Exercise description →
Exact repetition of the data below is required.

(Data excerpt begins)

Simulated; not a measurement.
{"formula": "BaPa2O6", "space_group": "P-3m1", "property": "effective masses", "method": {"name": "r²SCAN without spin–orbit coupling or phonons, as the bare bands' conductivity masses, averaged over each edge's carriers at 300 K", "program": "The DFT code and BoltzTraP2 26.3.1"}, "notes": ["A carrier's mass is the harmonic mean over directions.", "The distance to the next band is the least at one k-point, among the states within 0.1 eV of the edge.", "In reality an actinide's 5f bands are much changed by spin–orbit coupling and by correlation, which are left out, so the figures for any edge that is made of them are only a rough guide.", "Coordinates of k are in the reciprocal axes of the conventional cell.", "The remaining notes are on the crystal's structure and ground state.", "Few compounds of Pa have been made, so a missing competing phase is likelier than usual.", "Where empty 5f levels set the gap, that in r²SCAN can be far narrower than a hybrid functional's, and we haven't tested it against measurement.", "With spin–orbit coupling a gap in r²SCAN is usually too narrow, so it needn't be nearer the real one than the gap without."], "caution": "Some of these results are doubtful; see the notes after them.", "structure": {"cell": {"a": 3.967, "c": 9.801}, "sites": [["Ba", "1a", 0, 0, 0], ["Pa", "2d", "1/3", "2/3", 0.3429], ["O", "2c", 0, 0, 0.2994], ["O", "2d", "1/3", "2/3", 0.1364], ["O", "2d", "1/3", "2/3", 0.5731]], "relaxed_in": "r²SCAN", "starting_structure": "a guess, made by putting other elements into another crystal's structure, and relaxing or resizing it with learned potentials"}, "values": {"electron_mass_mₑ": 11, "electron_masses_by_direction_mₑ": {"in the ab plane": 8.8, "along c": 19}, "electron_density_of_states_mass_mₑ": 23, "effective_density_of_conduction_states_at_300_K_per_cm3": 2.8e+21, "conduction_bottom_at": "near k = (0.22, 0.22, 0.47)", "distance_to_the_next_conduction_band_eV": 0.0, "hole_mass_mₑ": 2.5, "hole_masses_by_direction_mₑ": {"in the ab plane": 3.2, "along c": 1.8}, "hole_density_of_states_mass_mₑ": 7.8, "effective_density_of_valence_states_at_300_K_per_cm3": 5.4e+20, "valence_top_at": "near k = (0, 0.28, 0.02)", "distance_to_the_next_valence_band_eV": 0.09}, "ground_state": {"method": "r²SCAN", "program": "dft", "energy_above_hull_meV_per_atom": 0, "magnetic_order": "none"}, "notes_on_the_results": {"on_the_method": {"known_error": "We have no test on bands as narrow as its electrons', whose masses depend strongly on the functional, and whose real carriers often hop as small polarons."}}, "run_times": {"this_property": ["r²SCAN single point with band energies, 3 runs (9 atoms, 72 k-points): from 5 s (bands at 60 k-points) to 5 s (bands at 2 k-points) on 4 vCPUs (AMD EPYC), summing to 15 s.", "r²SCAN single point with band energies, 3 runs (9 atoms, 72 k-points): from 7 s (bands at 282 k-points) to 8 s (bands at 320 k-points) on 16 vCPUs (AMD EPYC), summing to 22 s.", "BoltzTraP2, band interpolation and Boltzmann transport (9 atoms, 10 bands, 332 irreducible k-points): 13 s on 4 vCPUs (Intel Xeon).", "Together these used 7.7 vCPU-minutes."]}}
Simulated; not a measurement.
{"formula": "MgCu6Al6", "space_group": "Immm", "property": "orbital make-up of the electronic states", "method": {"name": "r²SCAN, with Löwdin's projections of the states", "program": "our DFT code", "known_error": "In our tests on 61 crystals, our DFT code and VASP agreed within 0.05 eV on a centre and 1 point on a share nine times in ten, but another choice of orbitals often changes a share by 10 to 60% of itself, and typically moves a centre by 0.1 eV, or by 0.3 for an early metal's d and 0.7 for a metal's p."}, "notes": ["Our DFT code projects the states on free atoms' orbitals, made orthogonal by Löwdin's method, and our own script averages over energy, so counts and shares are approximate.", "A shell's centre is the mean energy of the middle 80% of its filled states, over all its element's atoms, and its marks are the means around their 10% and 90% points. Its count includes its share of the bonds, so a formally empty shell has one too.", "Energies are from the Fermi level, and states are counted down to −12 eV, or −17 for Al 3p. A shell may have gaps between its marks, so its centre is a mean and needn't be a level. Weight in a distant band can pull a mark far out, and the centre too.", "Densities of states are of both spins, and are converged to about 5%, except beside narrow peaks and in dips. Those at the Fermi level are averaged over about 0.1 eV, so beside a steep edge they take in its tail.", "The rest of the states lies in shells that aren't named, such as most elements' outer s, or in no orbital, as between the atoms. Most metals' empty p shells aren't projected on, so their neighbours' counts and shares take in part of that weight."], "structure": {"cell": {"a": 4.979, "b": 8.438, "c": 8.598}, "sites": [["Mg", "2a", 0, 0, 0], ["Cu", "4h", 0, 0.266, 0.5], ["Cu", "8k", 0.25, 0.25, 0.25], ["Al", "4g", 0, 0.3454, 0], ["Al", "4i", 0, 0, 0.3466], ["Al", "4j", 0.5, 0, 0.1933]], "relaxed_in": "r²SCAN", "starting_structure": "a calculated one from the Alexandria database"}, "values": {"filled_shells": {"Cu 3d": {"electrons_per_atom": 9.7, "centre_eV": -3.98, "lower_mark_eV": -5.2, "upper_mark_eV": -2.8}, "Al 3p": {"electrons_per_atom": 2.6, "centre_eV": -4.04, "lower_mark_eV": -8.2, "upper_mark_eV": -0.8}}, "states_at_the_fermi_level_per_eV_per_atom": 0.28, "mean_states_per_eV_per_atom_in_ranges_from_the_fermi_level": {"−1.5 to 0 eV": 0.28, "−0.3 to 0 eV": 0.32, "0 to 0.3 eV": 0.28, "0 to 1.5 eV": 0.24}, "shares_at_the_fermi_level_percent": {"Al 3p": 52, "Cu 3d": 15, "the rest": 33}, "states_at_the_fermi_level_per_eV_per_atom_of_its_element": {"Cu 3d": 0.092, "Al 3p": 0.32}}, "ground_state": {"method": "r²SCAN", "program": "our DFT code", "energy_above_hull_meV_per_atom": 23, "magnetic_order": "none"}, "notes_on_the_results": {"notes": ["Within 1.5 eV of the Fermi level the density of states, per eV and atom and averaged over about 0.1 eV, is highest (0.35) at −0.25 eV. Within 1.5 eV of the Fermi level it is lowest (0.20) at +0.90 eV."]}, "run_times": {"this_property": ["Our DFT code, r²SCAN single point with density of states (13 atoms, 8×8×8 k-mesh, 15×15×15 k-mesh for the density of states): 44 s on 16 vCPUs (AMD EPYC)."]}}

(Data excerpt ends)

Exercise output →
Simulated; not a measurement.
{"formula": "BaPa2O6", "space_group": "P-3m1", "property": "effective masses", "method": {"name": "r²SCAN without spin–orbit coupling or phonons, as the bare bands' conductivity masses, averaged over each edge's carriers at 300 K", "program": "The DFT code and BoltzTraP2 26.3.1"}, "notes": ["A carrier's mass is the harmonic mean over directions.", "The distance to the next band is the least at one k-point, among the states within 0.1 eV of the edge.", "In reality an actinide's 5f bands are much changed by spin–orbit coupling and by correlation, which are left out, so the figures for any edge that is made of them are only a rough guide.", "Coordinates of k are in the reciprocal axes of the conventional cell.", "The remaining notes are on the crystal's structure and ground state.", "Few compounds of Pa have been made, so a missing competing phase is likelier than usual.", "Where empty 5f levels set the gap, that in r²SCAN can be far narrower than a hybrid functional's, and we haven't tested it against measurement.", "With spin–orbit coupling a gap in r²SCAN is usually too narrow, so it needn't be nearer the real one than the gap without."], "caution": "Some of these results are doubtful; see the notes after them.", "structure": {"cell": {"a": 3.967, "c": 9.801}, "sites": [["Ba", "1a", 0, 0, 0], ["Pa", "2d", "1/3", "2/3", 0.3429], ["O", "2c", 0, 0, 0.2994], ["O", "2d", "1/3", "2/3", 0.1364], ["O", "2d", "1/3", "2/3", 0.5731]], "relaxed_in": "r²SCAN", "starting_structure": "a guess, made by putting other elements into another crystal's structure, and relaxing or resizing it with learned potentials"}, "values": {"electron_mass_mₑ": 11, "electron_masses_by_direction_mₑ": {"in the ab plane": 8.8, "along c": 19}, "electron_density_of_states_mass_mₑ": 23, "effective_density_of_conduction_states_at_300_K_per_cm3": 2.8e+21, "conduction_bottom_at": "near k = (0.22, 0.22, 0.47)", "distance_to_the_next_conduction_band_eV": 0.0, "hole_mass_mₑ": 2.5, "hole_masses_by_direction_mₑ": {"in the ab plane": 3.2, "along c": 1.8}, "hole_density_of_states_mass_mₑ": 7.8, "effective_density_of_valence_states_at_300_K_per_cm3": 5.4e+20, "valence_top_at": "near k = (0, 0.28, 0.02)", "distance_to_the_next_valence_band_eV": 0.09}, "ground_state": {"method": "r²SCAN", "program": "dft", "energy_above_hull_meV_per_atom": 0, "magnetic_order": "none"}, "notes_on_the_results": {"on_the_method": {"known_error": "We have no test on bands as narrow as its electrons', whose masses depend strongly on the functional, and whose real carriers often hop as small polarons."}}, "run_times": {"this_property": ["r²SCAN single point with band energies, 3 runs (9 atoms, 72 k-points): from 5 s (bands at 60 k-points) to 5 s (bands at 2 k-points) on 4 vCPUs (AMD EPYC), summing to 15 s.", "r²SCAN single point with band energies, 3 runs (9 atoms, 72 k-points): from 7 s (bands at 282 k-points) to 8 s (bands at 320 k-points) on 16 vCPUs (AMD EPYC), summing to 22 s.", "BoltzTraP2, band interpolation and Boltzmann transport (9 atoms, 10 bands, 332 irreducible k-points): 13 s on 4 vCPUs (Intel Xeon).", "Together these used 7.7 vCPU-minutes."]}}
Simulated; not a measurement.
{"formula": "MgCu6Al6", "space_group": "Immm", "property": "orbital make-up of the electronic states", "method": {"name": "r²SCAN, with Löwdin's projections of the states", "program": "our DFT code", "known_error": "In our tests on 61 crystals, our DFT code and VASP agreed within 0.05 eV on a centre and 1 point on a share nine times in ten, but another choice of orbitals often changes a share by 10 to 60% of itself, and typically moves a centre by 0.1 eV, or by 0.3 for an early metal's d and 0.7 for a metal's p."}, "notes": ["Our DFT code projects the states on free atoms' orbitals, made orthogonal by Löwdin's method, and our own script averages over energy, so counts and shares are approximate.", "A shell's centre is the mean energy of the middle 80% of its filled states, over all its element's atoms, and its marks are the means around their 10% and 90% points. Its count includes its share of the bonds, so a formally empty shell has one too.", "Energies are from the Fermi level, and states are counted down to −12 eV, or −17 for Al 3p. A shell may have gaps between its marks, so its centre is a mean and needn't be a level. Weight in a distant band can pull a mark far out, and the centre too.", "Densities of states are of both spins, and are converged to about 5%, except beside narrow peaks and in dips. Those at the Fermi level are averaged over about 0.1 eV, so beside a steep edge they take in its tail.", "The rest of the states lies in shells that aren't named, such as most elements' outer s, or in no orbital, as between the atoms. Most metals' empty p shells aren't projected on, so their neighbours' counts and shares take in part of that weight."], "structure": {"cell": {"a": 4.979, "b": 8.438, "c": 8.598}, "sites": [["Mg", "2a", 0, 0, 0], ["Cu", "4h", 0, 0.266, 0.5], ["Cu", "8k", 0.25, 0.25, 0.25], ["Al", "4g", 0, 0.3454, 0], ["Al", "4i", 0, 0, 0.3466], ["Al", "4j", 0.5, 0, 0.1933]], "relaxed_in": "r²SCAN", "starting_structure": "a calculated one from the Alexandria database"}, "values": {"filled_shells": {"Cu 3d": {"electrons_per_atom": 9.7, "centre_eV": -3.98, "lower_mark_eV": -5.2, "upper_mark_eV": -2.8}, "Al 3p": {"electrons_per_atom": 2.6, "centre_eV": -4.04, "lower_mark_eV": -8.2, "upper_mark_eV": -0.8}}, "states_at_the_fermi_level_per_eV_per_atom": 0.28, "mean_states_per_eV_per_atom_in_ranges_from_the_fermi_level": {"−1.5 to 0 eV": 0.28, "−0.3 to 0 eV": 0.32, "0 to 0.3 eV": 0.28, "0 to 1.5 eV": 0.24}, "shares_at_the_fermi_level_percent": {"Al 3p": 52, "Cu 3d": 15, "the rest": 33}, "states_at_the_fermi_level_per_eV_per_atom_of_its_element": {"Cu 3d": 0.092, "Al 3p": 0.32}}, "ground_state": {"method": "r²SCAN", "program": "our DFT code", "energy_above_hull_meV_per_atom": 23, "magnetic_order": "none"}, "notes_on_the_results": {"notes": ["Within 1.5 eV of the Fermi level the density of states, per eV and atom and averaged over about 0.1 eV, is highest (0.35) at −0.25 eV. Within 1.5 eV of the Fermi level it is lowest (0.20) at +0.90 eV."]}, "run_times": {"this_property": ["Our DFT code, r²SCAN single point with density of states (13 atoms, 8×8×8 k-mesh, 15×15×15 k-mesh for the density of states): 44 s on 16 vCPUs (AMD EPYC)."]}}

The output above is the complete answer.